◆ EXERCISES TO COMPLETE
1 – Explain how the Thunder opened up a lopsided lead, according to the text about Game 2 of the 2025 NBA Finals. Use one or two sentences.
2 – List all the days of the week that are named in the text about Game 2 of the 2025 NBA Finals.
[[ SOURCE EXTRACT open ]]
The Oklahoma City Thunder once again were in control against the Indiana Pacers in Game 2 of the 2025 NBA Finals on Sunday. This time they stayed in control for all 48 minutes. The Thunder won Game 2 comfortably, 123-107, to even the best-of-seven series 1-1. The Thunder bounced back for the victory after coughing up a 15-point fourth-quarter lead in Game 1 on Thursday. Shai Gilgesous-Alexander led the way with 34 points and eight assists, and five different OKC players scored at least 15.

Tyrese Haliburton, who hit the heroic game-winner for Indiana in Game 1, had a quiet night. Haliburton was held to five points through three quarters (he ended with 17 after coming alive in the fourth).

The Thunder stepped on the gas in the second quarter, using a 35-9 run to open up a lopsided lead. Chet Holmgren made his presence felt after a lousy Game 1, scoring 15 points. Jalen Williams added 19, while Alex Caruso (20 points on 4-of-8 3-point shooting) and Aaron Wiggins (18 points on 5-of-8 3-point shooting) both had big games off the bench.

The series now shifts to Indiana for Games 3 and 4 on Wednesday and Friday. Here our biggest takeaways from Game 2.
[[ SOURCE EXTRACT closed ]]
[[ DATA PROVIDED open ]]
Q: What does rev-vdW-DF2//r²SCAN+rVV10 give for tricarbonyl(2,3-dimethylbutadiene)ruthenium adsorbed on a full inhibitor layer of trimethoxy(propyl)silane (bound by Si(nPr)(OMe)3 → SiC5H13O2* + CH3O*; 1.7 per nm²) on clean (100) surface of TiN (1.78 nm² of surface per supercell) (remark: not checked against measurements; its electronic state is in doubt)?
A: The molecular adsorption energy (negative if bound) is -0.49 eV.

Q: What does rev-vdW-DF2 give for CO(ads) on CoAl(110) with Al/Co termination?
A: The nearest surface Co distance from adsorbate C is 1.73 Å and the d_C–O of the adsorbed species is 1.16 Å.

Task: estimate the LAK on r²SCAN geometries result for an In atom (neighbours O at 2.09, 2.12, 2.19, 2.19, 2.25 and 2.29 Å; nearest metal Ga at 2.77 Å; 2.64 Å from the defect) at interstitial H (charge 0; as H on metal; nearest metals Zn at 1.7 Å, In at 2.6 Å, In at 2.7 Å, Zn at 3.0 Å and Ga at 3.0 Å) in amorphous phase of In-Ga-Zn-O with 3:1:2 cation stoichiometry (remark: a learned potential made the glass; the structure isn't a minimum in HSE06; this form is never the stable one in HSE06).
Answer: s contribution to the local spin moment in the PAW sphere -0.003 electrons, spin-up minus spin-down p occupancy of the atom's PAW sphere -0.003 electrons and net spin of d character in the atom's projector augmented-wave sphere 0.000 electrons

Task: estimate the r2SCAN result for yttrium-doped wurtzite GaN (16.7% of cation sites) ((0001) monodomain film, in-plane biaxial strain +3%, a single quasi-random Ga40Y8N48 configuration) (remark: not checked against measurements).
Answer: C11 250 GPa, C12 98 GPa, C13 95 GPa, C33 245 GPa and C44 86 GPa

Task: estimate the r²SCAN-D4//ωB97X-D3(BJ) result for the gas-phase dissociation nPr → C2H4 + CH3 (parent molecule: propyl radical) (remark: not checked against measurements).
Answer: ΔE_diss(0 K) 1.07 eV

Q: What does PBEsol give for polar orthorhombic (Pca2_1) HfO2, Sn on 3.12% of cation sites, uncompensated O vacancies on 1.56% of O sites (fully relaxed at zero stress, one Hf31SnO63 special quasirandom structure, uniform switching path that exchanges the polar and spacer layers) (remark: the same calculation in r2SCAN+rVV10 missed its lab check; another path to the same state is lower; real films switch at far lower fields)?
A: The intrinsic Ec from the steepest slope of the path (forward) is 15.7 MV/cm and the backward-switching intrinsic Ec, from the steepest gradient of the energy–polarization path is 13.4 MV/cm.

Task: estimate the r²SCAN+rVV10 result for Zn/Hf co-substituted wurtzite GaN with cation-site fractions of 16.7% Zn and 16.7% Hf (fully relaxed, single Ga32Zn8Hf8N48 SQS, single domain) (remark: not checked against measurements).
Answer: 33 component of the piezoelectric stress tensor e 1.61 C/m2, 31 component of the piezoelectric stress tensor e -0.51 C/m2, 15 component of the piezoelectric stress tensor e -0.28 C/m2 and substrate-clamped piezoelectric coefficient (e31,f) -1.20 C/m2

Q: What does r²SCAN+rVV10 give for HfCp2Cl2 adsorbed on hydroxylated α-Al2O3(0001), with 15.3 bridging OH per nm² (coverage 0.73 per nm², intact) (remark: not checked against measurements)?
A: The binding energy to the surface (negative if bound) is -0.99 eV.

Task: estimate the ωB97M(2)//PBE0-D3(BJ) result for the gas-phase reaction [Mg(OtBu)2]2 → 2 Mg(OtBu)2 (remark: not checked against measurements).
Answer: enthalpy of dissociation at 298 K 298.9 kJ/mol

Task: estimate the r2SCAN result for Cl substituting for Co at the coincidence interface of Si-terminated CoSi2(111) with bcc Ta(110) (one solute atom per 1.22 nm², matched at 5:8 surface cells, rotated by 24.7°, Ta strained by 0.5% and -1.5%) (remark: this method missed its lab check; an idealized interface, with no sites tried inside the Ta; the conductor would break within itself first).
Answer: change in Griffith work of interfacial separation per solute atom (Rice-Wang, negative if embrittling), solute on the tantalum fracture surface -4.58 eV and W_sep(segregated) − W_sep(clean), solute on the Ta free surface -0.60 J m-2

Q: What does r²SCAN+rVV10 give for a Br atom (bonded to Zr of the surface; accepting 2 H bonds from O) of reacted HBr (split into Br (on Zr) and H (on O)) on (-111)-oriented monoclinic ZrO2 after surface hydroxylation (4.5 × 10¹⁴ OH/cm² in bridging sites) (adsorption density 0.75 nm⁻²) (remark: other products may be lower)?
A: The adsorbate–surface Br–Zr bond length is 2.79 Å, the minimum H-to-acceptor distance in H-bonds accepted from oxygen donors is 2.29 Å and the z − z(top heavy atom of the adsorbate-free surface) is 1.1 Å.

Task: estimate the non-spin-polarized r²SCAN+rVV10//rev-vdW-DF2 in VASP result for the reaction AlHI* → AlI* + H* on NiAl(110) (remark: the same calculation in rev-vdW-DF2 missed its lab check; these minima needn't be the lowest).
Answer: Ea (forward, from the last local minimum before the TS) 0.060 eV and reverse reaction barrier, Eb,rev, from the minimum reached by downhill relaxation from the TS to the product side 0.183 eV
DFT results

| Formula | Space group | Case | measured | Theory | Remark | Result |
|---|---|---|---|---|---|---|
| Rb₂VF₄ | I4/mmm | - | - | DFT (r2SCAN) | - | magnetic moment 0.00 μB/atom |
| Rh₂Pd₃ | R-3m | - | - | DFT (r2SCAN) | - | density 12.09 g/cm³; energy above competing phases 33 meV/atom; cohesive energy 4.60 eV/atom; states at Fermi level 1.64 per eV per atom |
| Ba₁₁Cd₈Bi₁₄ | C2/m | - | - | DFT (PBEsol) | - | formation energy -0.69 eV/atom |
| BiS₂ | C2/m | - | band gap 1.1 eV (monoclinic high-pressure phase, powder, UV-Vis-NIR spectroscopy) | rev-vdW-DF2 | - | computed band gap 0.99 eV |
| Pd4Te | Fdd2 | - | - | DFT (r2SCAN) | - | width of the hyperbolic range of photon energy 0.00 eV; chroma C* 6; lightness L* 80; redness a* -2; yellowness b* 6; least plasma energy over polarisations 2.98 eV |
| RuCu2Al7 | P4/mnc | - | - | DFT (r2SCAN) | - | shear modulus 81 GPa; Young's modulus 199 GPa |
| Ca₄SiN₄ | P2₁/c | - | - | HSE06 with spin-orbit coupling, on the junction's k-mesh | - | computed band gap of the junction's crystal, with spin-orbit coupling 2.46 eV |
| ordered In₀.₇₅Ga₀.₂₅N | Cm | - | - | DFT (r2SCAN) | - | lattice thermal conductivity in its best direction at 300 K by the Boltzmann equation in r2SCAN 63.10 W/(m K) |
| Tl₂SiSe₃ | P-1 | - | - | Boltzmann equation in r2SCAN | - | mean width of the phonons, as a share of their frequency, in r2SCAN at 300 K 12.2 % |
| MgVO₃ | Cmcm | - | - | r2SCAN+U, with HSE06's ε∞ | - | static dielectric constant 5.9 |
| Heusler Pd₂HfIn | - | (331) facet | - | DFT (r2SCAN) | - | work function 4.39 eV |
| Sb2OS2 | P-1 | - | - | r2SCAN with independent particles and HSE06's gap | - | spread of the onset of absorption between polarisations 0.46 eV; electronic permittivity by independent particles 8.96; limiting solar efficiency of a film 500 nm thick 23.4 %; absorption coefficient at 589 nm 1.04 per μm |
| In3AlP4 | P-43m | - | In3AlP4 (alloy, P63mc): band gap 2.05 eV (nanostructure, 300 K, cathodoluminescence) | hybrid DFT (HSE06) | - | computed least direct gap 2.01 eV |
| Ba₃Sc₂O₆ | I4/mmm | - | - | Boltzmann equation in the hybrid HSE06 | - | share of the lattice thermal conductivity that is tunnelling between modes at 300 K by the Boltzmann equation in HSE06 9.59 %; ratio of the best direction's lattice thermal conductivity to the worst's at 300 K by the Boltzmann equation in HSE06 1.64; lattice thermal conductivity in its worst direction at 300 K by the Boltzmann equation in HSE06 2.77 W/(m K); mean width of the phonons, as a share of their frequency, at 300 K by the Boltzmann equation in HSE06 2.99 %; mean lattice thermal conductivity in HSE06 at 300 K 3.96 W/(m K) |
| La₂NiTiO₆ | P2₁/c | - | - | Meep, on r2SCAN+U with the gap of HSE06 | - | wire grid's extinction ratio at 193 nm 35.4 dB; wire grid's transmittance at 193 nm 24 % |
| V₂O₃F₃ | P1 | - | - | r2SCAN+U | - | bulk modulus 29 GPa |
| Sc₂Rh₃Ge₅ | C2/c | - | - | DFT (r2SCAN) | - | rise of the highest Raman-active line for 1% of linear compression 17.8 cm⁻¹ |
| Ho2Ni2Sn | P4/mbm | - | - | DFT (r2SCAN) | - | volume 19.2 Å³/atom |
| BiSb₃Te₆ | R3m | - | - | r2SCAN+rVV10 | - | density 6.66 g/cm³; energy above competing phases -3 meV/atom; cohesive energy 2.76 eV/atom |
| ordered Sb₂Te₁.₅Se₁.₅ | P2₁/m | - | - | r2SCAN+rVV10 | - | formation energy -0.18 eV/atom |
| Na₇Cd₅ | C2/m | - | - | r2SCAN+rVV10 | - | ratio of the second-greatest to the greatest of the three principal plasma energies 0.73; share of sunlight that a flat surface absorbs 26 %; transmittance of daylight through a film 10 nm thick 39 %; plasmonic quality −ε1/ε2 at 633 nm 0.93; reflectance at 633 nm 70 %; contrast of the reflectance between polarisations at 633 nm 39 points |
| orthorhombic HoAlO₃ | - | - | - | hybrid DFT (HSE06) | 4f levels left out | computed least direct gap 7.65 eV; computed band gap with spin-orbit coupling 7.57 eV |
| Al2Te3 | Cc | - | - | DFT (r2SCAN) | - | lattice thermal conductivity along a at 300 K by the Boltzmann equation in r2SCAN 3.10 W/(m K); lattice thermal conductivity along b at 300 K by the Boltzmann equation in r2SCAN 2.68 W/(m K); lattice thermal conductivity along c at 300 K by the Boltzmann equation in r2SCAN 4.23 W/(m K); free path beyond which half of the heat is carried at 300 K by the Boltzmann equation in r2SCAN 72.8 nm; mean lattice thermal conductivity with one isotope of each element at 300 K by the Boltzmann equation in r2SCAN 3.35 W/(m K); share of the heat-carrying phonons' scattering that is by four-phonon collisions at 300 K by the Boltzmann equation in r2SCAN 11.8 % |
| Cs₂Mg₃SnP₄ | Cm | temperature: 300 | - | Boltzmann equation in the hybrid HSE06 | - | mean lattice thermal conductivity at 300 K by the Boltzmann equation in HSE06 2.13 W/(m K); lattice thermal conductivity in its worst direction at 300 K by the Boltzmann equation in HSE06 1.28 W/(m K); ratio of the best direction's lattice thermal conductivity to the worst's at 300 K by the Boltzmann equation in HSE06 2.50; mean width of the phonons, as a share of their frequency, at 300 K by the Boltzmann equation in HSE06 1.57 %; share of the lattice thermal conductivity that is tunnelling between modes at 300 K by the Boltzmann equation in HSE06 4.23 % |
| AgTaWO₆ | R3 | - | - | Slack's formula on r2SCAN's elastic constants | - | lattice thermal conductivity at 300 K by Slack's formula 0.6 W/(m K) |
| Mg3MnS4 | P-43m | - | - | DFT (r2SCAN) | - | largest longitudinal piezoelectric strain coefficient 5.2 pC/N; largest longitudinal piezoelectric stress coefficient 0.32 C/m²; largest transverse coefficient e31,f of a clamped film 0.28 C/m²; hydrostatic piezoelectric coefficient 0.0 pC/N; largest piezoelectric shear coefficient 9.0 pC/N |
| TmCo2Ge2 | I4/mmm | - | - | phonons alone in PBEsol, at 300 K | - | mean free path of electrons at 300 K 8.7 nm |
| ordered AgAlTe₁.₅Se₀.₅ | C2 | - | - | r2SCAN+rVV10 | - | volume 28.7 Å³/atom |
| GaCl₂ | Pnna | - | - | hybrid DFT (HSE06) | - | computed band gap 5.29 eV |
| Ba₂AsCl | I4₁/amd | (102) facet | - | DFT (r2SCAN) | - | surface energy 0.45 J/m2 |
| SrCu3Si2 | P6/mmm | - | - | DFT (r2SCAN) | - | magnetic moment 0.00 μB/atom |
| Nb3B2 | P4/mbm | (210) surface | Nb3B2 (P4/mbm): work function 3.3 eV (thermionic emission) | DFT (r2SCAN) | - | work function 4.39 eV |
[[ DATA PROVIDED closed ]]
◆ SOLUTIONS TO THE EXERCISE
1 – The Thunder stepped on the gas in the second quarter. They opened up the lopsided lead by using a 35-9 run.

2 – The days of the week named are Sunday, Thursday, Wednesday and Friday.